Thursday, September 8, 2005
4:15 pm
B17 Upson Hall

Computer Science
Fall 2005

Lillian Lee
Cornell University

Sense and Sensibility:  Automatically Analyzing Subject and Sentiment in Human-Authored Texts

This talk addresses issues in document classification, which we construe broadly to mean the grouping together of texts that have similar content. While this task is presumably easier than explicitly determining document content, it has great utility in practice and is still plenty hard.
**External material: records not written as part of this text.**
Calculated properties

compound, space group, system, theory, remark, result, measured
Ti3Cu4, I4/mmm, -, DFT-LDA, -, density of states within about 0.2 eV of the Fermi level 0.621 states/eV per atom; largest spin moment on one atom 0.059 μB, "ordered moment 0.17 μB (single crystal, for Ti, 5 K, single-crystal neutron diffraction)"
AgAu2Sb, Pmmm, -, r²SCAN-L, -, density of states within about 0.2 eV of the Fermi level 0.350 states/eV per atom, -
epsilon-dititanium nitride, -, +1.2% isotropic strain within the (100) plane, SG4, -, "density of states within about 0.2 eV of the Fermi level 0.487 states/eV per atom; energy relative to the unstrained cell 3.822 meV/atom; mean in-plane stress, positive in tension 4.299 GPa", -
Ti2TaCu6, P6/mmm, -, TM, -, density of states within about 0.2 eV of the Fermi level 0.492 states/eV per atom, -
YAuPb, P6_3/mmc, -, DFT-LDA, -, density of states within about 0.2 eV of the Fermi level 0.604 states/eV per atom, -
NiPt6In, P4/mmm, -1% isotropic strain within the (100) plane, GGA-PBEsol, -, "density of states within about 0.2 eV of the Fermi level 1.210 states/eV per atom; energy relative to the unstrained cell 2.254 meV/atom; mean in-plane stress, positive in tension -2.553 GPa", -
Cs2NbI6, Fm-3m, "(110) plane strained biaxially by +2.4%, remaining dimensions unchanged", DFT-LDA, "doubtful: a missing or small moment may come from starting with too little spin, or none", density of states within about 0.2 eV of the Fermi level 1.155 states/eV per atom, -
HfTiSSe2Te, Pm, -, MS2, doubtful: the cell's symmetry or starting geometry may have kept it from a lower structure, density of states within about 0.2 eV of the Fermi level 0.173 states/eV per atom, -
Nb2Mn, I4/mmm, -, LDA (VWN), -, density of states within about 0.2 eV of the Fermi level 0.566 states/eV per atom; mean Fermi velocity 5.412 10⁵ m/s, -
In2S2Te, R3m, "under uniaxial strain of -2.25% in the [0001] direction, other dimensions fixed", DFT-LDA, -, density of states within about 0.2 eV of the Fermi level 0.252 states/eV per atom, -
Ti2InN, R3m, -, DFT-LDA, -, density of states within about 0.2 eV of the Fermi level 0.587 states/eV per atom; mean Fermi velocity 2.555 10⁵ m/s, -
NiCo6Ge, P-6m2, -, PBEsol+SOC, -, "density of states within about 0.2 eV of the Fermi level 1.185 states/eV per atom; largest spin moment on one atom 1.434 μB; largest orbital moment on one atom, in size 0.072 μB", -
{"formula": "rhombohedral Hf3Zr2CN4", "sg": "#160", "xc": "MS0", "density of electronic states g(E) within roughly 0.4 eV on either side of the Fermi level [states/eV per atom]": 0.275}
{"formula": "tetragonal Ba2Cu3Se2O2", "sg": "#139", "xc": "DFT-PBEsol", "heat of formation [eV/atom]": -1.32}
{"formula": "Na6Np2O7N", "sg": "P1", "case": "far pair", "xc": "DFT-PBEsol", "calculated maximum gap around the Fermi energy [eV]": 0.857, "calculated electronic gap between occupied and empty levels [eV]": 0.000}
{"formula": "orthorhombic MgHg2Zn2Te5", "sg": "#44", "case": "(100) surface plane, 8.9 Å thick film", "xc": "DFT-PBEsol", "calculated lowest direct band-gap energy E_dir [eV]": 1.001}
{"formula": "orthorhombic PtGeS", "sg": "#29", "case": "(100) surface plane, 8.8 Å thick film", "xc": "DFT-HSE06", "calculated lowest direct band-gap energy E_dir [eV]": 0.637}
{"formula": "orthorhombic Ga3Al2As3Sb2", "sg": "#44", "case": "neutral As vacancy (V(As)) (next to 4 Al), 30-site supercell, all Δμ = 0 relative to the elemental phases", "xc": "DFT-HSE06", "remark": "doubtful: it includes the strain energy of another functional's geometry", "E_form [eV]": 4.37}
{"formula": "monoclinic CdPbSn2Be2Se6", "sg": "#6", "xc": "DFT-PBEsol", "ΔH_mix relative to PbSnBeSe3 (P21/m) and CdSnBeSe3 (P21/m) [meV/atom]": 7.224}
{"formula": "monoclinic Ru2Rh2Co5Pt", "sg": "#12", "xc": "DFT-PBEsol", "density of electronic states g(E) within roughly 0.4 eV on either side of the Fermi level [states/eV per atom]": 1.409, "spin polarization ratio near the Fermi energy [%]": -17.44, "largest atomic spin magnetic moment [Bohr magnetons]": 1.737}
{"formula": "tetragonal BaGa3Al", "sg": "#107", "case": "(100) surface plane, 6.8 Å thick film", "xc": "r2SCAN+SOC", "E_vac − EF [eV]": 3.63}
{"formula": "tetragonal Pr2Pt2In", "sg": "#127", "xc": "DFT-HSE06", "density of electronic states g(E) within roughly 0.2 eV on either side of the Fermi level [states/eV per atom]": 0.411, "spin polarization ratio near the Fermi energy [%]": 8.39, "largest atomic spin magnetic moment [Bohr magnetons]": 1.996}
{"formula": "tetragonal ordered Ta0.2Nb0.8Mn", "sg": "#123", "case": "(101) surface plane, 11.9 Å thick film", "xc": "vdW-DF3-opt1", "remark": "doubtful: it includes the strain energy of another functional's geometry", "surface energy σ [J/m^2]": 3.46}
{"formula": "triclinic Hg6AsP3Cl4", "sg": "#1", "xc": "HSE06+D3", "calculated electronic band gap [eV]": 1.68}
{"formula": "MgHg6Te7", "sg": "Cm", "case": "neutral Hg interstitial, 42-atom cell", "xc": "DFT-HSE06", "calculated maximum gap around the Fermi energy [eV]": 0.222, "calculated electronic gap between occupied and empty levels [eV]": 0.222}
{"formula": "orthorhombic LaTaO4", "case": "Te on the Ta site (Te(Ta)), site fraction 1/4", "xc": "r2SCAN+D3(BJ)", "calculated maximum gap around the Fermi energy [eV]": 1.609, "calculated electronic gap between occupied and empty levels [eV]": 0.439}
{"formula": "W2MoSe3STe2", "sg": "Cm", "xc": "r2SCAN+D3(BJ)", "conduction-band effective mass [m0]": 0.62}
{"formula": "tetragonal YPt2Ge2", "sg": "#129", "case": "neutral C interstitial defect (C(i)), supercell size: 30 atoms", "xc": "DFT-r2SCAN", "density of electronic states g(E) within roughly 0.4 eV on either side of the Fermi level [states/eV per atom]": 0.407}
r2SCAN+rVV10 gives NaCl-type MgO with 4 Ca substituted for Mg per 16 formula units (single SQS, relaxed to zero stress) (remark: not checked against measurements) an energy relative to 0.75 rock-salt MgO + 0.25 rock-salt CaO of 182.9 meV per formula unit.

[r2SCAN meta-GGA] Mg2Cu2Au3 (Cmmm): ε″ (interband, 3 eV) = 5.6, ε″ (interband, 5 eV) = 4.3
[r2SCAN meta-GGA] PtNi2Si (No. 123): formation energy from the elements = -0.45 eV per atom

crystal  space group  case  method  result
InB2P2As(11-20) surface  P3m1, no. 156  3.5 Å thin film  r2SCAN+SOC  ionisation energy 5.7 eV
Nb7Ru(100) surface  I4/mmm, no. 139  6.9 Å thin film  r2SCAN  density of electronic states g(E) within roughly 0.2 eV on either side of the Fermi level 1.127 states/eV per atom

Task: estimate the TASK result for NdBN3H3 (space group P6_3/m, #176) (remark: 4f levels left out).
Answer: TASK-calculated energy separation between the lowest direct gap and the fundamental gap 0.00 eV

Task: estimate the TASK result for Dy3(SeO3)4F (space group P63mc) (remark: 4f levels left out).
Answer: TASK-calculated energy separation between the lowest direct gap and the fundamental gap 0.01 eV

Task: estimate the TASK result for KBaScWO6 (space group P4_2/mmc, #131).
Answer: TASK-calculated energy separation between the lowest direct gap and the fundamental gap 0.00 eV

Task: estimate the TASK result for lanthanum tantalum oxynitride (space group Pna2_1, #33).
Answer: TASK-calculated energy separation between the lowest direct gap and the fundamental gap 0.02 eV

ordered Ba₂Zn₀.₅Cd₀.₅ (Cmmm), -4.5% biaxial strain in (001), no Poisson relaxation | PET-OMat-S (machine-learned potential) | elastic strain energy 20.70 meV per atom | ⟨σ∥⟩ (tension positive) -1.778 GPa
ZnAs (Pbca), -0.8% uniaxial strain along [010] | PET-MAD-S 1.6 (machine-learned potential) | elastic strain energy 0.479 meV per atom | axial stress under uniaxial loading (tensile positive) -0.952 GPa
ordered ZnS₀.₅Se₀.₅ (P-4m2), (001) in-plane biaxial strain of +2.4% | optB88-vdW | elastic strain energy 5.490 meV per atom | ⟨σ∥⟩ (tension positive) 1.726 GPa
rhombohedral barium bismuthate, (11-20) in-plane biaxial strain of +0.75% | r²SCAN (remark: doubtful: the cells may differ in a second way, such as a distortion that only some of them made, so their differences needn't come from the stated change) | elastic strain energy -0.540 meV per atom
ordered Mg₀.₂₅Zn₀.₇₅S₀.₅Te₀.₅ (C2), uniaxially strained by -1.6% along [100] | r²SCAN | elastic strain energy 1.115 meV per atom | axial stress under uniaxial loading (tensile positive) -0.895 GPa
antiperovskite Sc3InN (Pm-3m), -1% uniaxial strain along [111] | PET-MAD-S 1.6 (machine-learned potential) | elastic strain energy 0.983 meV per atom | axial stress under uniaxial loading (tensile positive) -1.840 GPa
ordered Cu₂Sn₀.₅Ge₀.₅S₃ (Cm), (100) in-plane biaxial strain of +3% | AM05 | elastic strain energy 15.04 meV per atom | ⟨σ∥⟩ (tension positive) 4.067 GPa
ordered Mg₀.₅Zn₀.₅S (P3m1), uniaxially strained by +2% along [1-100] | PET-MAD-S 1.6 (machine-learned potential) | elastic strain energy 1.767 meV per atom | axial stress under uniaxial loading (tensile positive) 1.396 GPa
CuAlS₂ (copper aluminum disulfide) (P6₃/mmc), uniaxially strained by +2.4% along [11-20], zero transverse strain | PBEsol | elastic strain energy 3.389 meV per atom | axial stress under uniaxial loading (tensile positive) 2.568 GPa
MgAlIn₂ (I-4m2), (001) in-plane biaxial strain of +3% | LAK (remark: doubtful) | elastic strain energy 6.783 meV per atom
SrCu₂O₂ (I4₁/amd), uniaxially strained by +1% along [001] | r²SCAN | elastic strain energy 0.611 meV per atom | axial stress under uniaxial loading (tensile positive) 1.332 GPa
ordered In₀.₅Ga₀.₅Sb (P-4m2), shear strain of +1.8% between the [110] and [001] directions | r²SCAN | elastic strain energy 1.061 meV per atom | shear component of the stress tensor 0.595 GPa
orthorhombic mercuric oxide, shear strain of +2.25% between the [100] and [001] directions | vdW-DF-cx (remark: doubtful: it relaxed to a cell whose proportions differ from the given one's by over 8%) | elastic strain energy 0.553 meV per atom | shear component of the stress tensor 0.537 GPa
Zr₃SSe₅ (P3m1), (0001) in-plane biaxial strain of +1% | PET-OMat-S+D3(BJ) (machine-learned potential) | elastic strain energy 1.915 meV per atom | ⟨σ∥⟩ (tension positive) 1.244 GPa
weberite-type La3TaO7 (Cmcm), -2% uniaxial strain along [010] | PET-MAD-S 1.6+D3(BJ) (machine-learned potential) | elastic strain energy 2.394 meV per atom | axial stress under uniaxial loading (tensile positive) -2.615 GPa
3R-tungsten disulfide (R3m), (0001) in-plane biaxial strain of -1.2% | PET-MAD-S 1.6+D3(BJ) (machine-learned potential) | elastic strain energy 5.722 meV per atom | ⟨σ∥⟩ (tension positive) -4.173 GPa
{"compound": "Ga4Al3As7", "space_group": "C2, no. 5", "system": "C2 order with 48% unlike pairs", "method": "LDA", "total energy with respect to the C2 configuration with 62% unlike-atom pairs [meV atom⁻¹]": -0.804}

First-principles data

## delta-AuSn (P6₃/mmc, no. 194)
r²SCAN results
formation energy per atom: -0.13 eV per atom
measured: formation enthalpy -0.16 eV/atom (nickel arsenide structure)

## ordered Mg₀.₅Cd₀.₅GeAs₂ (I4̄, no. 82)
r²SCAN results
magnetization M: 0.00 μB/atom

## SrAg₂₆F₂₇(1 0 0) slab (Fm3̄m, no. 225)
r²SCAN results
γ_surf: 0.38 J/m^2

## dirubidium rhodizonate (C2/m, no. 12)
r²SCAN results
mean atomic volume: 14.0 Å3/atom
measured: volume 13.95 Å³/atom (223 K, diffraction)

## W2B (I4/mcm)
r²SCAN results
modulus of elasticity in shear: 168 GPa
elastic modulus: 435 GPa

## LiAg₁₄In (I4/mmm, no. 139)
r²SCAN results
mean atomic volume: 17.4 Å3/atom

## FeAlSi (I4mm, no. 107)
r²SCAN results
theoretical density: 5.08 g/cm^3
energy relative to the most stable decomposition products: 38 meV atom⁻¹
atomisation energy per atom: 4.55 eV per atom
DOS at the Fermi level: 0.18 per eV per atom

## BaMgO₂ (R3̄m, no. 166)
a learned potential, harmonic, on a structure that the potential relaxed and DFT didn't results
lowest Γ-point optical phonon frequency from a machine-learned potential (negative if imaginary): 113 cm-1
MLIP highest zone-center phonon frequency without the non-analytical correction: 488 cm-1
lowest phonon frequency at cell-doubling wavevectors from a machine-learning potential (negative if imaginary): -19 cm-1
wavenumber of the largest imaginary mode from a machine-learned force field (written as negative, 0 if absent): -19 cm-1
MLIP maximum phonon frequency: 582 cm-1

## Y2SnTe (P4/mmm)
r²SCAN+rVV10 results
mean atomic volume: 29.5 Å3/atom

## Ag₁₆Zn₈WSi₇O₃₂ (P1, no. 1)
r²SCANh results
formation energy per atom: -1.57 eV per atom

## Ca₂Ga₂Se₂S₃ (P1, no. 1)
HSE06 results
mean atomic volume: 25.2 Å3/atom

## Ga₂Al₂GeO₈(2 0 1̄) slab (C2/m, no. 12)
r²SCAN results
ionization energy: 8.24 eV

According to GW (G0W0@HSE06), ordered Cd0.5Zn0.5SnO2 (No. 44) (same cell size and shape as MgSn2ZnO4) has a calculated bandgap of 1.95 eV.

One problem currently attracting a great deal of attention is that of classifying documents by their overall *sentiment*: for example, one might want to determine whether a movie review is "thumbs up" or "thumbs down". Sentiment analysis has empirically been shown to be resistant to traditional text-categorization approaches, and involves more subtlety than one might at first imagine. We demonstrate that new learning techniques based on finding minimum cuts in graphs yield state-of-the-art results even when no explicit linguistic information is used.

We also discuss the long-standing problem of representing topical content. In particular, we present an analysis of the widely-used SVD-based Latent Semantic Indexing algorithm; this analysis motivates an intuitive generalization providing striking empirical improvements over LSI.

Portions of this talk describe joint work with Rie Kubota Ando, Carmel Domshlak, Oren Kurland, and Bo Pang.